Thu Dec 29 00:08:58 EST 2016

On Wed, Dec 28, 2016 at 2:21 PM, Brooks Harris <brooks at edlmax.com> wrote:
> On 2016-12-28 02:29 PM, Warner Losh wrote:
>>
>> On Wed, Dec 28, 2016 at 10:33 AM, Brooks Harris <brooks at edlmax.com> wrote:
>>>
>>> The YMDhms count progression across the first Leap Second
>>> (1972-06-30T23:59:60 (UTC)) as yielded by POSIX gmtime() is expected to
>>> be
>>
>> Or rather "something like the following," because POSIX doesn't say
>> what happens during the leap second. Some systems replay the 799
>> second rather than the 800 second to avoid starting the day twice...
>> This is also allowed by POSIX because every last thing dealing with
>> the leap second is implementation defined because it is outside the
>> scope of the standard. FreeBSD does 799 twice for example. There's
>> other systems that 'freeze' time during the leap second, only
>> incrementing it by a tiny fraction for each gettimeofday call.
>
> Hi Warner,
>
> My understanding, also from David Wells: "Unlike the POSIX conventions , the
> NTP clock is frozen and does not advanced during the leap second, so there
> is no need to set it back one second at the end of the leap second. "

Except that it does advance... It plays the second twice, once with
the pending leap set, and once with it cleared I though. At least for
the time exchanges that happen during the leap second. I have a fuzzy
memory of this changing at some point (from freeze to double tick
disambiguated by a bit), but have no primary source for this.

> This seems consistent my understanding of the specs, that POSIX would
> "reset" and NTP would freeze. But POSIX is intentionally vague on its
> definition of "the epoch" to allow some fudge factor for older systems to be
> conformant and somewhat unclear how Leap Seconds are handled.

POSIX is silent on leap seconds. Any leap second behavior is outside
the scope of the standard because POSIX time_t doesn't have leap
seconds at all. Any behavior at all is possible during the leap second
since leap seconds cannot exist in POSIX. That's my main beef with the
standard: It works well for local time at the expense of being able to
do something sensible (or a range of sensible behavior) with leap
seconds (both ticking through them and representing them.

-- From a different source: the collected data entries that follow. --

A fitted model's guesses for known or invented materials.

| compound | symmetry | system | functional | remark | result |
|---|---|---|---|---|---|
| amorphous B0.6Mg0.4O0.95N0.24 on GaN | - | - | ML-r2SCAN with hybrid band edges | a learned potential made the glass; this method failed a lab check | ΔE_c (B0.6Mg0.4O0.95N0.24 relative to GaN) 3.20 eV |
| Sb8Se9O3 | P-1 | (121) surface, from the bulk band edges | ML-HSE06 hybrid DFT | - | ionization potential 5.66 eV |
| monoclinic ZrTiTe3 | P21/m | (210) surface plane | ML-r2SCAN meta-GGA | - | E_ad of O using r²SCAN -1.24 eV |
| TiO(SeO4) | P212121 | - | ML-HSE06 hybrid DFT | - | formation energy per atom -1.67 eV/atom |
| RhAlF6 | C2/m | - | ML-r2SCAN+U+rVV10 | - | hole effective mass 8.7 m_0 |
| orthorhombic PrSi3GeOs2Rh2 | Fddd | - | ML-r2SCAN meta-GGA | - | plasma energy 3.09 eV |
| trigonal SnSbPSe3O3 | P-3 | - | ML-r2SCAN meta-GGA | without LO-TO splitting | ω_max(Γ) 1015 1/cm |
| CrB-type VB(111)/Ru(0001) interface | - | - | ML-r2SCAN+rVV10 | this method failed a lab check | ideal work of separation 5.41 J m⁻² |
| orthorhombic strontium pyrotantalate | Cmcm | sodium interstitial (Na_i) | an ML model of the study of a defect (r2SCAN, against HSE06's band edges) | further charges may be stable | energy of formation of the defect with the Fermi energy at the gap centre, in the growth limit that favours it -0.93 eV |
| interface between Os3Sr and Al2O3, with 7 interfacial O atoms per nm² | - | - | ML-r2SCAN meta-GGA | a learned potential made the glass; this method failed a lab check | effective workfunction Φ_eff 3.59 eV |
| rhombohedral Y5Cd2Ni2Bi5N12F4 | R-3m | - | ML-r2SCAN+rVV10 | - | estimated bandgap 0.00 eV |
| Sb3N5 | Imm2 | (100) surface | ML-r2SCAN meta-GGA | - | ionization potential 5.33 eV |
| BaZnO2/GaN interface | - | - | ML-r2SCAN with hybrid band edges | a learned potential made the glass; this method failed a lab check | ΔE_c (BaZnO2 relative to GaN) 0.61 eV |
| rhombohedral Nb6Pt7 | R-3m | (20-25) surface plane | ML-r2SCAN meta-GGA | - | work function φ 4.40 eV |
| Fm-3m Au(100) on F-43m AgI(100) | - | - | ML-r2SCAN+rVV10 with HSE06 band edges | this method failed a lab check | Φ_Bn 1.35 eV |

It's my memory of kern_ntptime.c that early versions froze the system
time during the leap second, while later ones double ticked. I recall
reading something on Dave Mills' ntp web site years ago to this
effect, but a quick google search is not fruitful at the moment.

> Indeed some implementations have made different choices, which is exactly
> the sort of mismatched behavior we'd all like to find a way to overcome,
> right?

There's two problems: one is that time_t is defined in such a way as
to preclude sensible things with a leap second. Two is that
implementations differ on what the sensible thing to do is because
they must break some symmetry to fix the problem: is time monotonic or
can you double tick special seconds? Is frequency stable or can you
randomly fudge it (either hugely by stopping time, or tinily with a
long-term offset)? Much each second must have a uniform label? Without
a sensible standard, with defined semantics, progress is impossible
because you must break some fundamental aspect of the passage of time.
Leap seconds break time by making it a non-uniform radix in a fussy
and technical way that's poorly communicated to the world. Since the
standard assumes a uniform radix, the impedance mismatch cannot but
cause problems. Couple that with the "It's just a second, so who
cares" attitude that's prevalent, and I despair at a solution coming.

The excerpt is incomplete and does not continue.